The intersection of Rt. B and Hwys. 124 and 151 is once again on the Centralia aldermen’s agenda.

The prime subject was a recent meeting between the city and MoDOT regarding the intersection of 22, 151 and 124. Aldermen Landon Magley, Ward III and David Wilkins, Ward I were absent.

It does not have, according to MoDOT’s records it is not high on their safety list and data set and is not high on their priority list,” said City Administrator Matt Harline. “However, he said, “agreeing to share the cost can move it up higher on their list.” He said Centralia was too far into its budget list to do that this year. It is possible to change things next year.

He said MoDOT considered a roundabout was the best solution. The next best, an overpass.

“A traffic signal will not eliminate T-bone accidents and could create different ones, particularly on a bright morning for traffic heading east,” Harline said.

“That would be true,” agreed Ward II’s Robert Hudson.

One of the reasons the intersection is not higher on MoDOT’s list is there are not that many fatality accidents compared to other intersections, said Tim Grenke, Centralia mayor.

He said most accidents that occur there are attributable to two aspects: * lack of familiarity with the intersection and * intersection.

C-68 Ward IIIs Jim Lee said the rumble strips from 124 were worn. “Is there any chance of getting them reworked, they are not very rumbly anymore?” Grenke had no answer to the question.

Harline said he would research cost sharing. But he warned, “If we do cost sharing on this, something else will have to be cut. . . We’re talking a minimum of $200,000.”

Grenke said MoDOT owned sufficient right of way in the area that they would not need more land to put in a 100-foot roundabout.

Ward II’s Don Rodgers suggested an alternating red and yellow traffic light similar to what is used at the highway intersection north of Paris.

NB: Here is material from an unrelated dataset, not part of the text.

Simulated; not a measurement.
{"formula": "CsNaPbF6", "space_group": "P312", "property": "effective masses", "method": {"name": "r²SCAN without spin–orbit coupling or phonons, as the bare bands' conductivity masses, averaged over each edge's carriers at 300 K", "program": "The DFT code and BoltzTraP2 26.3.1", "known_error": "We have no test on bands as narrow as its holes', whose masses depend strongly on the functional, and whose real carriers often hop as small polarons, while in our tests the electrons' masses of 12 semiconductors were 8% off HSE06's."}, "notes": ["A carrier's mass is the harmonic mean over directions.", "The distance to the next band is the least at one k-point, among the states within 0.1 eV of the edge.", "Coordinates of k are in the reciprocal axes of the conventional cell.", "The remaining notes are on the crystal's structure and ground state.", "The gap of a halide in r²SCAN is typically 25 to 35% too narrow, by our tests."], "values": {"electron_mass_mₑ": 1.4, "electron_masses_by_direction_mₑ": {"in the ab plane": 1.4, "along c": 1.6}, "electron_density_of_states_mass_mₑ": 1.3, "effective_density_of_conduction_states_at_300_K_per_cm3": 3.9e+19, "conduction_bottom_at": "Γ", "distance_to_the_next_conduction_band_eV": 4.35, "hole_mass_mₑ": 7.7, "hole_masses_by_direction_mₑ": {"in the ab plane": 11, "along c": 4.8}, "hole_density_of_states_mass_mₑ": 21, "effective_density_of_valence_states_at_300_K_per_cm3": 2.5e+21, "valence_top_at": "near k = (0.32, 0.32, 0.3)", "distance_to_the_next_valence_band_eV": 0.0}, "structure": {"cell": {"a": 5.92, "c": 6.335}, "sites": [["Cs", "1a", 0, 0, 0], ["Na", "1d", "1/3", "2/3", 0.5], ["Pb", "1f", "2/3", "1/3", 0.5], ["F", "6l", 0.3954, 0.0282, 0.6856]], "relaxed_in": "r²SCAN", "starting_structure": "a calculated one from the Alexandria database"}, "ground_state": {"method": "r²SCAN", "program": "dft", "energy_above_hull_meV_per_atom": 23, "magnetic_order": "none"}, "run_times": {"this_property": ["r²SCAN single point with band energies, 3 runs (9 atoms, 4×4×4 k-mesh): from 8 s (bands at 1 k-point) to 26 s (bands at 50 k-points) on 4 vCPUs (Intel Xeon), summing to 43 s.", "r²SCAN single point with band energies, 3 runs (9 atoms, 4×4×4 k-mesh): from 9 s (bands at 259 k-points) to 13 s (bands at 320 k-points) on 16 vCPUs (Intel Xeon), summing to 33 s.", "BoltzTraP2, band interpolation and Boltzmann transport (9 atoms, 9 bands, 317 irreducible k-points): 8 s on 4 vCPUs (AMD EPYC).", "Together these used 12 vCPU-minutes."]}}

Hudson suggested stop signs on Highway 22. Harline said it would cut down serious accidents, but would also considerably slow traffic and perhaps increase rear-end accidents. “Rear ends don’t tend to be as bad as a T-bone,” Hudson said. “If it is going to be a multi-year project, stop signs could be a good short-term fix while the long-term solution is being planned.”

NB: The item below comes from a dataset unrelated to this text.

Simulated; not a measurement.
{"formula": "VFeB", "space_group": "Pmma", "property": "magnetic ground state among collinear orders", "method": {"name": "r²SCAN", "program": "dft", "known_error": "On metals of V to Ni other than oxides and halides in our tests, it told rightly whether a magnet has a net moment or is an antiferromagnet in 82 of 96, made strong magnets' net moments 14% too large on average, and gave moments to 13 of 22 that have no magnetic order. Its competing phases and elements may have used any of our builds. Put on one zero, their energies agreed within 0.13 meV per atom in nine of ten, but about one magnetic run in fifty ended in another state."}, "notes": ["The moments are spins alone, and a site's is that within a sphere whose radius is about 0.4 of its atom's shortest bond.", "A label such as V1 counts that element's sites, in the structure's order.", "r²SCAN puts the magnetic metals Cr, Fe and Co too low in energy beside many of their compounds, so one that has been made can seem unstable, most of all where that element is among its competing phases.", "Plain r²SCAN's moments in the antiferromagnetic metals that we tested were about right where the measured ones are large, but 1 to 2 μB too high where those are about 2 μB or less. Plain r²SCAN also gives moments, small or large, to many metals that have no magnetic order."], "caution": "Some of these results are doubtful; see the notes after them.", "structure": {"cell": {"a": 9.907, "b": 2.981, "c": 5.78}, "sites": [["V", "2e", 0.25, 0, 0.146], ["V", "4i", 0.045, 0, 0.7687], ["Fe", "2f", 0.25, 0.5, 0.8019], ["Fe", "4j", 0.1234, 0.5, 0.4249], ["B", "2e", 0.25, 0, 0.5515], ["B", "4j", 0.086, 0.5, 0.0522]], "relaxed_in": "r²SCAN", "starting_structure": "a calculated one from the Alexandria database"}, "values": {"magnetic_order": "antiferromagnetic", "kind_of_order_is_decided_in_this_method": true, "net_moment_μB_per_formula_unit": 0.0, "site_moments_μB": {"V1": [0.18, -0.18], "V2": [0.12, -0.12], "Fe1": [1.6, -1.6], "Fe2": [1.33, -1.33], "B1": [0.03, -0.03]}, "list_of_orders": [{"order": "the ground state's order (spins opposed in all of the Fe1–Fe2 pairs at 2.51 Å, all of the Fe2–Fe2 pairs at 2.59 Å and all of the Fe1–Fe1 pairs at 5.45 Å)", "energy_meV_per_magnetic_atom": -79}, {"order": "spins opposed in half of the Fe1–Fe2 pairs at 2.51 Å, all of the Fe2–Fe2 pairs at 2.59 Å and all of the Fe1–Fe1 pairs at 5.45 Å", "energy_meV_per_magnetic_atom": -77}, {"order": "spins opposed in 3/4 of the Fe1–Fe2 pairs at 2.51 Å, half of the Fe2–Fe2 pairs at 2.59 Å and all of the Fe1–Fe1 pairs at 5.45 Å", "energy_meV_per_magnetic_atom": -74}, {"order": "parallel spins (0.7 to 1.0 μB on Fe)", "energy_meV_per_magnetic_atom": 0}]}, "ground_state": {"method": "r²SCAN", "program": "dft", "energy_above_hull_meV_per_atom": 115}, "notes_on_the_results": {"notes": ["By their coarse meshes of k-points, the list's energies can be several meV off.", "Spins are opposed in all of the Fe1–Fe2 pairs at 2.51 Å and in all of the Fe2–Fe2 pairs at 2.59 Å. The spins form alternating (100) layers, 1.2 to 2.4 Å apart.", "This is the lowest state found from 34 collinear starts. The list's distances and energies, per Fe, are from rougher runs with fewer k-points, on the structure relaxed from parallel spins. With the two compared states relaxed and with the full k-points, this state lies 85 meV per Fe below parallel spins. The list leaves out further states, from −74 up.", "By our own fit to the orders' energies, the Fe2–Fe2 pairs at 2.51 Å favour opposed spins, yet this order has them parallel. So a non-collinear order, which this search leaves out, may be lower."]}}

During that meeting, they also discussed a traffic engineering grant to study traffic at the intersection of Jefferson Street and Hwy. 22 as well as Lakeview and Hwy. 124.

Lee said he needed more time to think about the issue.

No action was taken.

Grenke suggested making it a topic for the upcoming board retreat.

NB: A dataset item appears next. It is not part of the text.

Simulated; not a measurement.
{"formula": "BaScO2F", "space_group": "P4/mmm", "property": "band gap", "method": {"name": "HSE06, without phonons or spin–orbit coupling, but for the values that name the coupling", "program": "dft"}, "structure": {"cell": {"a": 4.164, "c": 4.161}, "sites": [["Ba", "1a", 0, 0, 0], ["Sc", "1d", 0.5, 0.5, 0.5], ["O", "2e", 0, 0.5, 0.5], ["F", "1c", 0.5, 0.5, 0]], "relaxed_in": "r²SCAN", "starting_structure": "a calculated one from the Alexandria database"}, "values": {"band_gap_eV": 4.84, "gap_type": "indirect", "valence_top_at": "A", "conduction_bottom_at": "Γ", "least_direct_gap_eV": 5.25, "least_direct_gap_at": "Γ", "band_gap_with_spin_orbit_eV": 4.83}, "ground_state": {"method": "r²SCAN", "program": "dft", "energy_above_hull_meV_per_atom": 75, "band_gap_eV": 3.62, "magnetic_order": "none"}, "notes_on_the_results": {"notes": ["The gap with spin–orbit coupling is HSE06's, less the 0.01 eV that the coupling takes from the gap in r²SCAN on this structure."], "on_the_method": {"known_error": "In our tests on crystals other than halides to which it gave 4 to 6 eV, HSE06 missed 14 measured band gaps by 0.4 eV on average, nearly always too narrow, and 28 edges of absorption by as much, either way."}}, "run_times": {"this_property": ["HSE06 single point with band energies (5 atoms, 5×5×5 k-mesh, bands at 3 k-points): 7 s on 16 vCPUs (AMD EPYC).", "r²SCAN+SOC single point with band energies (5 atoms, 128 k-points, with a search for the band edges over many further k-points): 7 s on 16 vCPUs (AMD EPYC).", "Together these used 3.7 vCPU-minutes.", "Of these, the runs added for a study of the band edges with spin–orbit coupling (methods run: r²SCAN+SOC) used 1.9 vCPU-minutes.", "A calculation may also rest on runs that weren't added for it."]}}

In other business, they heard from streets and sanitation foreman Phil Hoffman who introduced quotes regarding grinding limbs, etc. for the brush pit. The issue was tabled.

“We need to get some moisture before winter gets here,” said Mike Forsee, water department foreman. He said the excessively dry ground was causing the ground to shift causing leaks in the water mains. He also said when they dig more than six inches below the surface the soil is excessively dry.

Regarding notifying customers when water mains leak, Harline said he was researching a system that could notify people via phone that could be applied to specific locales. “We absolutely did everything right, disinfecting and everything as far as the DNR is concerned,” Forsee said. “The problem is getting the notice out to people. DNR is fine with what we’ve been doing… The biggest problem is people say, ‘they don’t hear about it.'”

He said the city is seeing a lot of residential leaks right now, and it could get very much worse if it gets extremely cold. “Dry is bad, cold is bad. Dry and cold is really bad, we need some moisture pretty quick.”

They also declared a water department 2006 Chevy Silverado with 108,000 miles as surplus property, to be sold and replaced with a four-wheel drive truck.

Harline announced the city’s national pollutant discard elimination system permit would be renewed. The permit had expired in 2013. Forsee said it was nothing delinquent on Centralia’s side, that the state had been trying to get all municipal sewer systems “on the same page.”

Forsee also announced Randy Adams would be retiring from the water department, Dec. 27 after 14 years with the department, at which time there would be a reception for him that day from 2 to 4 p.m.

Grenke reminded everyone the Avenue of Flags 5-K starts 9 a.m. Saturday, Nov. 11 at the City Cemetery.